- [Try it]:
Determine the count of lines containing "density" in the entries below and return only that figure.

- [Data supplied]:

⟨

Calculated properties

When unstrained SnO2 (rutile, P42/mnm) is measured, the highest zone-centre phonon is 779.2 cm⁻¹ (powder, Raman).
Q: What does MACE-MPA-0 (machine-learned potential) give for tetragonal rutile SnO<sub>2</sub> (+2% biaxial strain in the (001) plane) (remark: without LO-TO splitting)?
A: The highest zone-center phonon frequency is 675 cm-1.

⟩
⟨

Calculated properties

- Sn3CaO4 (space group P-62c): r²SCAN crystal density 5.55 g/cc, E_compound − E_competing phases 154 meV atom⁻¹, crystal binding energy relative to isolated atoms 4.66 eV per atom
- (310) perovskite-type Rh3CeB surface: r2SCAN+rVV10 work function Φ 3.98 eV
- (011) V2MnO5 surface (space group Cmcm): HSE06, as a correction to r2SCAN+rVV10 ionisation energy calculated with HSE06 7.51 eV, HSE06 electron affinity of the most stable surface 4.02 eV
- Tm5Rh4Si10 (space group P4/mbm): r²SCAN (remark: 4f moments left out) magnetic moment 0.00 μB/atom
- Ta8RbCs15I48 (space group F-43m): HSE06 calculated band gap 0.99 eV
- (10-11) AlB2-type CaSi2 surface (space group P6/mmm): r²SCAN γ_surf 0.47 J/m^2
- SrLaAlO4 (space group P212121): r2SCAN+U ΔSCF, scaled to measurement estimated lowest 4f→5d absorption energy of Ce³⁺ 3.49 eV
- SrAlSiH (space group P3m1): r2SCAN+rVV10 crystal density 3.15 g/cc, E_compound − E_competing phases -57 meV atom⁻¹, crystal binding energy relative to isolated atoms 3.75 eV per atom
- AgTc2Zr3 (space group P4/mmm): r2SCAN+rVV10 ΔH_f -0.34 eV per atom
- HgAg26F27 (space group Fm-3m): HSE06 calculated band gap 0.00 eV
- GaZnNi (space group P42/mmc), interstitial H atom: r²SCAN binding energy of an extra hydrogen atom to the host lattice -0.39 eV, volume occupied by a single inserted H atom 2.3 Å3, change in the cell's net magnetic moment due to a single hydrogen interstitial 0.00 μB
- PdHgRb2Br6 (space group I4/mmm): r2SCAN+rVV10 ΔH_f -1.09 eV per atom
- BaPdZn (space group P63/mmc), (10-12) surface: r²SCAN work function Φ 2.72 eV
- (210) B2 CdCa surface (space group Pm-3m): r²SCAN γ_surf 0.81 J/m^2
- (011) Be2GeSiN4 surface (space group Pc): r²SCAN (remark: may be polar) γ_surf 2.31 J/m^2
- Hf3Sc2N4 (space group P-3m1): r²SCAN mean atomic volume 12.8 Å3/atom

⟩
⟨

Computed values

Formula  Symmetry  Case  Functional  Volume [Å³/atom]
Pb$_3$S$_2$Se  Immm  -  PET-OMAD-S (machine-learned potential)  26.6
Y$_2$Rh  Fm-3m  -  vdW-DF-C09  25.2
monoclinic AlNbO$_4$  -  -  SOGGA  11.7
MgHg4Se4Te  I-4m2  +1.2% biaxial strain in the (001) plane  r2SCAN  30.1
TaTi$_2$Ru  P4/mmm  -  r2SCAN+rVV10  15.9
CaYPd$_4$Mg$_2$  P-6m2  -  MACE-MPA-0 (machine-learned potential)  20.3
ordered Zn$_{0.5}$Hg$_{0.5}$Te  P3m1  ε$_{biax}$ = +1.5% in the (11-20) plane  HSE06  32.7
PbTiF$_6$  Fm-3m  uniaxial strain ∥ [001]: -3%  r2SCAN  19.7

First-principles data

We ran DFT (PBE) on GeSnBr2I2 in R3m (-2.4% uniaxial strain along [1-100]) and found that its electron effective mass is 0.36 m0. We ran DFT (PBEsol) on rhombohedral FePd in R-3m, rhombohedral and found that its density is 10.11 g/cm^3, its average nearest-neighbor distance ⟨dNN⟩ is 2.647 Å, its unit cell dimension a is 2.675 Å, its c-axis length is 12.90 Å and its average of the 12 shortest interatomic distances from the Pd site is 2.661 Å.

⟩

- [Response]:
3